Other visitors had taken the sensible precaution of bringing brollies and waterproof jackets. One foreign-looking couple who had found the only archway on the site to listen to their tape-recorded guide and wait for the rain to pass. Beside them was a brolly hanging from a hook in the wall. They appeared visibly unimpressed with British society as a whole when I ventured, "Is that brolly yours?" "Yes," was the couple's stern reply.

For all my apparent moaning about the day (the rain did eventually stop), there was something eerily moving about the entire place. The Greeks obviously knew how to lay out a city in a suitably grand style. There was detail in the carvings, solidity in the stone walkways and an undeniable sense of grandeur in the buildings implicit in the remains which marked out foundations and boundaries.

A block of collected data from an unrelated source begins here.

Computed values

When MgHg2ZnTe4 (#156) is calculated with r²SCAN, the calculated minimum direct band gap is 0.468 eV.
When scheelite-type ZrSiO4 is calculated with LAK, the calculated minimum direct band gap is 4.803 eV.
When Ca2TaNO3 (#63) (cell parameters taken from Sr2TaNO3) is calculated with GW (G0W0 from r²SCAN), the calculated minimum direct band gap is 2.051 eV.
When Cs2SiS3 (#12) (-2.25% [010] uniaxial strain, lateral dimensions fixed) is calculated with LDA, the calculated minimum direct band gap is 2.806 eV.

First-principles data

Calculations on a (001)-oriented surface of Pt$_5$Ag$_6$ in C2/m, No. 12 (slab thickness = 13.3 Å) with HSE12 yield a D(E) averaged from about 0.2 eV below to about 0.2 eV above E$_F$ of 0.337 states/eV per atom.

Calculations on HfCo$_2$Ga$_5$ in I4/mmm, No. 139 with r2SCAN yield a D(E) averaged from about 0.2 eV below to about 0.2 eV above E$_F$ of 0.369 states/eV per atom, a spin polarisation of the electronic states near the Fermi level of 10.27 % and a largest on-site spin moment of 0.408 μB.

With r2SCAN, we obtain for Ag$_3$In in I4/mmm, No. 139 a D(E) averaged from about 0.2 eV below to about 0.2 eV above E$_F$ of 0.307 states/eV per atom and an avg. Fermi velocity v$_F$ of 12.09 10⁵ m/s.

Calculations on the (110) surface of Ta2WMo3N4 in P4mm (6.4 Å film) with PBEsol yield a D(E) averaged from about 0.2 eV below to about 0.2 eV above E$_F$ of 0.597 states/eV per atom.

With SOGGA, we obtain for the (10-10) surface of Sc3Rh4Cu in R-3m (6.4 Å film) a D(E) averaged from about 0.2 eV below to about 0.2 eV above E$_F$ of 0.578 states/eV per atom.

Calculations on the (110) surface of Ru2PtNiAl4 in P4mm (8.5 Å film) with PBEsol (remark: doubtful) yield a D(E) averaged from about 0.2 eV below to about 0.2 eV above E$_F$ of 0.517 states/eV per atom.

With MGGAC, we obtain for a (110) film of LaYInGa (about 8 Å thick, with Sn for the outermost In) a D(E) averaged from about 0.2 eV below to about 0.2 eV above E$_F$ of 0.569 states/eV per atom.

With HISS, we obtain for a (100)-oriented surface of SrMgAg$_5$ in I$\bar{4}$m2, No. 119 (slab thickness = 7.2 Å) (remark: doubtful) a D(E) averaged from about 0.2 eV below to about 0.2 eV above E$_F$ of 0.303 states/eV per atom.

With WC, we obtain for a (10$\bar{1}$0)-cut slab of YZn$_2$Ga (≈7-Å-thick layer, indices in the ordered crystal's lattice basis) (remark: doubtful) a D(E) averaged from about 0.2 eV below to about 0.2 eV above E$_F$ of 0.490 states/eV per atom.

With optB88-vdW, we obtain for PtTe in P4$_2$/mmc, No. 131 a D(E) averaged from about 0.2 eV below to about 0.2 eV above E$_F$ of 0.144 states/eV per atom.

Calculations on BaZnAl$_3$ in I$\bar{4}$m2, No. 119 with HSE06 yield a D(E) averaged from about 0.2 eV below to about 0.2 eV above E$_F$ of 0.298 states/eV per atom.

Calculations on a (101)-oriented surface of Ag$_2$Cu in P4/nmm, No. 129 (slab thickness = 8.2 Å) with r2SCAN yield a D(E) averaged from about 0.2 eV below to about 0.2 eV above E$_F$ of 0.305 states/eV per atom.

Looking down on the site felt a bit like looking at a partially completed cartoon. We saw the sketches of the buildings in front of us, leaving us the fill in the rest in our imagination. The more I looked, the more I wanted the site finished off. The more I wanted to wander around these amazing structures and live the glamorous life of togas and scrolls and sandals I reckoned it was back then.

At the same time it felt odd to be wandering aimlessly over what at times felt like a forgotten town. People lived and worked and studied in these buildings how ever many hundreds of years ago. The idea the place had ceased to be vibrant and successful when the nearby port finally silted up, made what was left almost like a tomb.

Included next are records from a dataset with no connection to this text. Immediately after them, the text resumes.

DFT results

* Ge3Si3C2 in Pm: LDA (remark: doubtful: it includes the strain energy of another functional's geometry) formation energy 0.5 eV per atom
* Ba2MgP2 in Cmc2_1: BEEF-vdW (remark: doubtful: it includes the strain energy of another functional's geometry) formation energy -1.0 eV per atom
* Ca4Nb4SnGe3 in Amm2: r²SCAN formation energy -0.5 eV per atom
* Ag3In in Pmmn: PBEsol formation energy -0.1 eV per atom
* Tl2ZrSe3 in P2_1/m: HSE06 formation energy -1.0 eV per atom
* PbZnTe2 in P3m1, sheet, 1 layer: PBEsol (remark: doubtful: it includes the strain energy of another functional's geometry) formation energy -0.2 eV per atom
* Li6Nb2O7 in P-1: PBEsol formation energy -2.3 eV per atom
* HgMg2ZnTe4 in Pmm2: HSE06 formation energy -0.7 eV per atom
* NiMoAlB2 in C2/m: r²SCAN formation energy -0.2 eV per atom
* Ba2Au2SnAs in P-6m2: HSE06 (remark: doubtful: it includes the strain energy of another functional's geometry) formation energy -0.9 eV per atom
* Hf4Co2Ni2SiGe7 in Cm: PBEsol formation energy -0.5 eV per atom
* CaRhNiSi2 in I-4m2: LDA (remark: doubtful: it includes the strain energy of another functional's geometry) formation energy -0.8 eV per atom
* Zr3Ni4BiAsSb2 in I222: GAM formation energy -0.2 eV per atom
* BiSF in P3m1, sheet, 1 layer: PET-MAD-S 1.6+D3(BJ) (machine-learned potential) formation energy -1.3 eV per atom
* Mg2Cd2PdPtCu6 in R3m: vdW-DF2 (remark: doubtful: it includes the strain energy of another functional's geometry) formation energy -0.2 eV per atom
* TaNbMo2 in P4/mmm: LDA (remark: doubtful: it includes the strain energy of another functional's geometry) formation energy -0.1 eV per atom
* BaHfAs2 in P6_3/mmc: PET-OMat-S (machine-learned potential) formation energy -1.0 eV per atom
* Sr3Ga2As4 in C2/m: HSE06 (remark: doubtful: it includes the strain energy of another functional's geometry) formation energy -0.9 eV per atom
* Sc2Pt10SiGe in I4/mmm: HSE06 (remark: doubtful: it includes the strain energy of another functional's geometry) formation energy -1.1 eV per atom
* La2IrRh2Hg in C2/m: PET-MAD-S 1.6 (machine-learned potential) formation energy -0.6 eV per atom
* Fe6SiSn2 in P-62m: PBEsol formation energy 0.0 eV per atom
* Li2CO3 in P6_3/mmc: BLYP (remark: doubtful: it includes the strain energy of another functional's geometry) formation energy -1.8 eV per atom; vs observed: Li2CO3 (C2/c): formation enthalpy = -1215.9 kJ/mol (298 K)
* Ba2H2BrCl3 in Pm: PBEsol formation energy -1.9 eV per atom
* V7Sn in I4/mmm: r2SCAN+SOC (remark: doubtful: it includes the strain energy of another functional's geometry) formation energy -0.1 eV per atom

The (001) surface of Pt2GaGe [P21/m] (slab: large) was studied in the study of adsorption in BEEF-vdW (on RPBE's structures), where its standard deviation of the oxygen adsorption energy over the BEEF-vdW ensemble equals 0.15 eV, its Bayesian error estimate for the CO adsorption energy (BEEF-vdW) equals 0.39 eV and its standard deviation of E_ads(O) − E_ads(CO) over the BEEF-vdW ensemble equals 0.49 eV.
The (112) surface of MgPt2Sn3 [I-42d] (slab: large) was studied in the study of adsorption in BEEF-vdW (on RPBE's structures), where its standard deviation of the oxygen adsorption energy over the BEEF-vdW ensemble equals 0.33 eV, its Bayesian error estimate for the CO adsorption energy (BEEF-vdW) equals 0.13 eV and its standard deviation of E_ads(O) − E_ads(CO) over the BEEF-vdW ensemble equals 0.40 eV.
The (001) face of Sc15Hf6Hg4Cd2B36 [C2/m] (slab: large) was studied in the study of adsorption in BEEF-vdW (on RPBE's structures), where its standard deviation of the oxygen adsorption energy over the BEEF-vdW ensemble equals 0.24 eV.
The (10-11) surface of Ag4MgAl3O8 [R-3m] (slab: large) was studied in the study of adsorption in BEEF-vdW (on RPBE's structures), where its standard deviation of the oxygen adsorption energy over the BEEF-vdW ensemble equals 0.13 eV, its Bayesian error estimate for the OOH adsorption energy (BEEF-vdW) equals 0.39 eV and its standard deviation of E_ads(O) − E_ads(OOH) over the BEEF-vdW ensemble equals 0.30 eV.
The (0001) surface of LiHf2ZrS6 [P-31m] (slab: large) was studied in the study of adsorption in BEEF-vdW (on RPBE's structures), where its standard deviation of the oxygen adsorption energy over the BEEF-vdW ensemble equals 0.40 eV.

Stunning to look at, it did kind of feel as though we should have been marvelling from afar rather than clambering all over it.

Friday, October 03, 2008

BBC rears its ugly head in Turkey


Fried Fishy Grub, originally uploaded by Thoroughly Good.

Shortly before I left the UK I made the tactical error of saying to a colleague how much I was looking forward to spending two weeks away from all things BBC. "If I so much as glance at a BBC logo anywhere in Turkey, I'll be livid."

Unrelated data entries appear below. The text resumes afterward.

Within r2SCAN, FeCo3Ge (iron cobalt germanide) (#166) is found to have a shear modulus G of 97 GPa and a Young's modulus E of 252 GPa.

Within r2SCAN+rVV10, Sc2BC2 (#139) is found to have a shear modulus G of 79 GPa and a Young's modulus E of 202 GPa.

Ac5GeTe4 (I4/m) was studied in r2SCAN+rVV10, where its shear modulus G equals 27 GPa and its Young's modulus E equals 70 GPa.

MnPd6Tl (I4mm) was studied in r2SCAN, where its shear modulus G equals 44 GPa and its Young's modulus E equals 120 GPa.

Within r2SCAN+U, α-MnB2O4 is found to have a shear modulus G of 102 GPa and a Young's modulus E of 257 GPa.

ScLiGe2O6 pyroxene was studied in r2SCAN, where its shear modulus G equals 54 GPa and its Young's modulus E equals 135 GPa.

Ga4C3 (gallium carbide) (#166) was studied in r2SCAN, where its shear modulus G equals 107 GPa and its Young's modulus E equals 258 GPa.

Cr2Sb2O11 (#155) was studied in r2SCAN+U, where its shear modulus G equals 26 GPa and its Young's modulus E equals 57 GPa.

In2SnTe (indium tin telluride) (#122) was studied in r2SCAN, where its shear modulus G equals 17 GPa and its Young's modulus E equals 44 GPa.

Within r2SCAN, Cu2ZnSnTe3Se (P1) is found to have a shear modulus G of 25 GPa and a Young's modulus E of 65 GPa.

Within r2SCAN+rVV10, stannite SnCdCu2S4 (#121) is found to have a shear modulus G of 25 GPa and a Young's modulus E of 67 GPa.

intermetallic La3Pd4 (#148) was studied in r2SCAN, where its shear modulus G equals 17 GPa and its Young's modulus E equals 47 GPa.

Within r2SCAN+rVV10, intermetallic Mg6AgIn3 (#11) is found to have a shear modulus G of 20 GPa and a Young's modulus E of 52 GPa.

Mg2MnF6 (magnesium manganese fluoride) (#162) was studied in r2SCAN+U, where its shear modulus G equals 44 GPa and its Young's modulus E equals 113 GPa.

Within r2SCAN, Pd6AuTe (palladium gold telluride) (#225) is found to have a shear modulus G of 33 GPa and a Young's modulus E of 92 GPa.

NiAsO3 (#14) was studied in r2SCAN+U, where its shear modulus G equals 32 GPa and its Young's modulus E equals 85 GPa.

Within r2SCAN+U, SrMn2F6 (P-31m) is found to have a shear modulus G of 23 GPa and a Young's modulus E of 62 GPa.

Within r2SCAN, Tb2Rh6Si (Fm-3m) is found to have a shear modulus G of 54 GPa and a Young's modulus E of 147 GPa.

Cu2InAlSe2S2 (P1) was studied in r2SCAN+rVV10, where its shear modulus G equals 29 GPa and its Young's modulus E equals 76 GPa.

GeSe (#63) was studied in r2SCAN+rVV10, where its shear modulus G equals 18 GPa and its Young's modulus E equals 46 GPa.

Within r2SCAN+U, Mg2Ni3O8 (magnesium nickel oxide) (#166) is found to have a shear modulus G of 77 GPa and a Young's modulus E of 189 GPa.

Within r2SCAN+rVV10, Pb3GeS4 (#139) is found to have a shear modulus G of 35 GPa and a Young's modulus E of 88 GPa.

MgAlCrO4 (Imma) was studied in r2SCAN+U, where its shear modulus G equals 94 GPa and its Young's modulus E equals 242 GPa.

Within r2SCAN, TbCu4Al8 (I4/mmm) is found to have a shear modulus G of 75 GPa and a Young's modulus E of 184 GPa.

First-principles data

Formula, Case, Functional, Remark, Result
N_O defect in amorphous InGaZnO4, "at an O site originally bonded to Zn at 1.91 Å, In at 2.09 Å, In at 2.18 Å, In at 2.27 Å, Fermi level at the conduction band minimum, against ½N2 and ½O2", DD-PBE0, "a learned potential made the glass; not checked against measurements, and a related check on crystals missed; a single hole may be bound too weakly; one site in one model", formation energy of the defect in the 0 charge state 4.88 eV
CH2 adsorbed on the Al/Ni-terminated NiAl(110) surface, -, optB88-vdW//rev-vdW-DF2, the same calculation in rev-vdW-DF2 missed its lab check, "E_f (vs. CH4(g), H2(g)) 1.50 eV"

DFT results

monoclinic niobia [C2/c, monoclinic], (101) face by r2SCAN (remark: on (101), O next to Nb, H to O) => activation barrier E$_a$ for H$_2$O(ads) dissociation with the exchange-correlation functional employed 0.32 eV, H$_2$O dissociation TS energy (functional used in this trial) -0.69 eV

CdSiF6 (R-3)
functional: HSE06
calculated smallest direct gap: 7.748 eV
hole eff. mass (directional harmonic avg.): 2.603 m₀

Rb4AlGa3Si2Ge2 (Imm2), +1.6% uniaxial strain along [001]
functional: WC
remark: doubtful: the gap is so narrow that the bands may be crossed or inverted
calculated smallest direct gap: 0.074 eV

Sc3In3GaN7 (R3m), +1% biaxial strain in the (0001) plane
functional: LDA
calculated smallest direct gap: 0.779 eV

AlB3P3As (Pm)
functional: PBEsol
remark: doubtful: the gap is so narrow that the bands may be crossed or inverted
calculated smallest direct gap: 0.400 eV

half-Heusler HfPtGe, +3.6% uniaxial strain along [001]
functional: HSE06
calculated smallest direct gap: 1.736 eV
energy relative to the unstrained structure: 10.28 meV/atom
longitudinal stress in uniaxial tension (+) or compression (−): 4.734 GPa

In2Al2PAs3 (P-4m2), +1% biaxial strain in the (110) plane
functional: PBEsol+D4
calculated smallest direct gap: 0.828 eV

Ga3Al2N4P (Cm)
functional: r2SCAN+SOC
calculated smallest direct gap: 0.939 eV

ordered AlP0.25As0.75 (R3m), at 2 GPa
functional: PBEsol
calculated smallest direct gap: 2.088 eV

Al5AsSb4 (R3m), at 1.5 GPa
functional: r2SCAN
calculated smallest direct gap: 0.860 eV

ordered Si0.5Sn0.5 (I212121)
functional: r2SCAN
calculated smallest direct gap: 0.493 eV

MgIn2Te4 (I-42m)
functional: AM05
calculated smallest direct gap: 0.751 eV

ordered GaTe0.5S0.5 (R3m), at 1 GPa
functional: HSE06+D3(BJ)
calculated smallest direct gap: 1.165 eV

Zn2AlBiO6 (R3), -2% biaxial strain in the (11-20) plane
functional: GLLB-SC
calculated smallest direct gap: 2.471 eV

Ba2SH2 (P-3m1)
functional: HSE06
calculated smallest direct gap: 3.491 eV

GaAl2BAs4 (P3m1)
functional: HSE06
calculated smallest direct gap: 0.752 eV
hole eff. mass (directional harmonic avg.): 0.222 m₀

fluorite-type SrCl2 (Fm-3m), +2.4% biaxial strain in the (111) plane
functional: evGW0@r2SCAN
calculated smallest direct gap: 8.313 eV
measured: unstrained SrCl2 (Fm-3m): band gap 7.5 eV (Cl K and L2)

LiZrPtIn (F-43m)
functional: DD-r2SCANH
calculated smallest direct gap: 2.092 eV

HfTi2SnC4 (P3m1)
functional: TASK
calculated smallest direct gap: 1.405 eV

GaAlBP3 (P3m1), +0.75% biaxial strain in the (0001) plane
functional: AM05
calculated smallest direct gap: 1.059 eV

Ag2AlBSe4 (I-4)
functional: HSE06
calculated smallest direct gap: 2.429 eV

CuInZrSe3 (P21/m)
functional: r2SCAN0
calculated smallest direct gap: 1.631 eV

chalcopyrite-type ZnGeP2
functional: HSE06
calculated smallest direct gap: 2.061 eV
measured: smallest direct gap 2.34 eV (chalcopyrite, 298 K, at Gamma)

PtPdSe4 (P21/c), +1.5% biaxial strain in the (001) plane
functional: HSE06
calculated smallest direct gap: 1.379 eV

CaSnO3 (Cmcm), -1% uniaxial strain along [100]
functional: HSE06
calculated smallest direct gap: 4.435 eV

Calculated properties

When CoRh4PtNi2 [Cm] is calculated with HSE06 hybrid DFT (remark: doubtful: it includes the strain energy of another functional's geometry), the energy of mixing from Co5PtNi2 and Rh5PtNi2 in the Cm structure is -40.00 meV/atom.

It's never great to be reminded of work when one's on holiday.

I tried to overlook the first sighting. I hadn't slept very well yesterday morning; woke early; went to the gym; used the ski-machine with the embedded TV screen; the only usable channel was BBC World.

But this afternoon's reference was a little more difficult to avoid. Sat next to Simon and I as we tucked into some fantastic fried calamari at Sunger Pizza in Bodrum was a smashing lady called Kim.

Former UK-resident Kim now worked for a yacht charter business, the offices of which were situated conveniently above Sunger Pizza hence the fact she was sat at the table next to ours enjoying a post-work beer.

Kim hadn't been back to the UK for 9 years and had lived and worked in Bodrum for nearly twenty. "Oh, well you can always dip in to what's going on back home via satellite TV, can't you?"

"We get BBC World and BBC Prime. The choice is limited."

"Well there's always the iPlayer," said Simon.

"No, she can't," I corrected Simon, "she's outside the UK, remember?"

"Oh," replied Simon. "Well .. "

"What's the BBC iPlayer exactly?" asked Kim looking slightly confused.

It seemed almost impossible to believe that a British citizen wouldn't know about the BBC iPlayer. I resisted the temptation to quip "it makes the unmissable unmissable." If she didn't know what the product was she was hardly going to know what the advert was.

Simon and I did some explaining, selling a totally objective view of the system. Kim didn't seem especially disappointed to hear she couldn't get access to the catch-up system. "My friends send me DVDs of all the BBC stuff they reckon I'd enjoy watching. I'm especially liking Torchwood. John Barrowman is gorgeous."

Had I not finished eating I almost certainly would have choked when I heard this.

So, keen to draw the conversation about the BBC to a close (and thus avoid any attention being drawn to the fact that I work there - people do always assume that you're able to sort out any problem with the corporation be it something on the Archers or the colour of Huw Edwards' tie), we paid our bill and got up to leave.

I made a mental note to kick-start another discussion about British ex-pats having the opportunity to subscribe to BBC iPlayer content.

At this stage I don't know of anyone I can pester at BBC Worldwide to get it sorted out. Give me time though, give me time.